- Exercise requirements -
In the commit on ARM32 stack offset and size computations, what name does the function eeGetArgAlignment have after the change to src/coreclr/jit/compiler.h?

═══ Extract to read ═══

Fix early stack offset and size computations for ARM32 with FEATURE_FASTTAILCALL...

author Jakob Botsch Nielsen <Jakob.botsch.nielsen@gmail.com>

Wed, 9 Mar 2022 12:59:09 +0000 (13:59 +0100)

committer GitHub <noreply@github.com>

Wed, 9 Mar 2022 12:59:09 +0000 (13:59 +0100)
author Jakob Botsch Nielsen <Jakob.botsch.nielsen@gmail.com>
Wed, 9 Mar 2022 12:59:09 +0000 (13:59 +0100)
committer GitHub <noreply@github.com>
Wed, 9 Mar 2022 12:59:09 +0000 (13:59 +0100)
diff --git a/src/coreclr/jit/compiler.h b/src/coreclr/jit/compiler.h

index dc8bb8f..1d5cb42 100644 (file)
--- a/src/coreclr/jit/compiler.h
+++ b/src/coreclr/jit/compiler.h
@@ -8215,7 +8215,7 @@ public:
      CORINFO_CLASS_HANDLE eeGetArgClass(CORINFO_SIG_INFO* sig, CORINFO_ARG_LIST_HANDLE list);
      CORINFO_CLASS_HANDLE eeGetClassFromContext(CORINFO_CONTEXT_HANDLE context);
      unsigned eeGetArgSize(CORINFO_ARG_LIST_HANDLE list, CORINFO_SIG_INFO* sig);
-    static unsigned eeGetArgAlignment(var_types type, bool isFloatHfa);
+    static unsigned eeGetArgSizeAlignment(var_types type, bool isFloatHfa);
  
      // VOM info, method sigs
  
diff --git a/src/coreclr/jit/ee_il_dll.cpp b/src/coreclr/jit/ee_il_dll.cpp

index 2ec2c71..3c184c9 100644 (file)

═══ Data listing ═══

Compound, Space group, Case, Method, Surface energy [J/m2]
TlCuHfSe3, Cmcm, "(041) surface, ending in half a plane of HfSe2 over Se", r2SCAN meta-GGA, 0.40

[rev-vdW-DF2//r2SCAN+rVV10] atomic O adsorbed on hydroxylated rutile SnO2(110), with 4.7 terminal OH and 4.7 bridging OH per nm², coverage 0.78 per nm², reacted: O2H (with OH from the surface, on Sn) (remark: not checked against measurements; depends on the slab's thickness; other products may be lower): reactive adsorption energy from the gas (negative if exothermic) = -2.27 eV
[HSE06-D3(BJ)//r2SCAN+rVV10] β-Si3N4(0001) with 6.0 OH and 6.0 NH per nm², reaction O-H* + butanal → O-(butanal·H)*, 1.50 nm² cell (remark: r2SCAN+rVV10 missed its lab check on barriers; an unconfirmed saddle; the slab has a lower form): activation barrier (from the adsorbed state) = 0.77 eV, transition-state energy (relative to the separated reactants) = 0.03 eV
Simulation summary

With ωB97M-V//ωB97X-D3(BJ), we obtain for the gas-phase dissociation B(OEt)⁻ (in loosely held pieces) → B⁻ + OEt (remark: not checked against measurements; a structure keeps a stray imaginary mode) a reaction energy for dissociation at 0 K of 6.76 eV.

With PBE0-D3(BJ), we obtain for the gas-phase reaction La(Me-amd)3 + H2O → La(OH)(Me-amd)2 + HMe-amd (Me-amd: N,N'-dimethylacetamidinato) (remark: not checked against measurements) an enthalpy change of the reaction at 298 K of 7.7 kJ mol⁻¹ and an entropy of reaction, ΔS_rxn (T = 298 K, P = 1 bar) of 20 J/(mol K).

With dielectric-dependent range-separated hybrid r2SCAN, we obtain for free-standing monolayer SnO a theoretical forbidden energy gap of 5.62 eV.

With ωB97X-D3(BJ), we obtain for gaseous W(NHSi(NH2)3)F5 a dipole moment of 5.61 D.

═══

- Solution for this problem -
eeGetArgSizeAlignment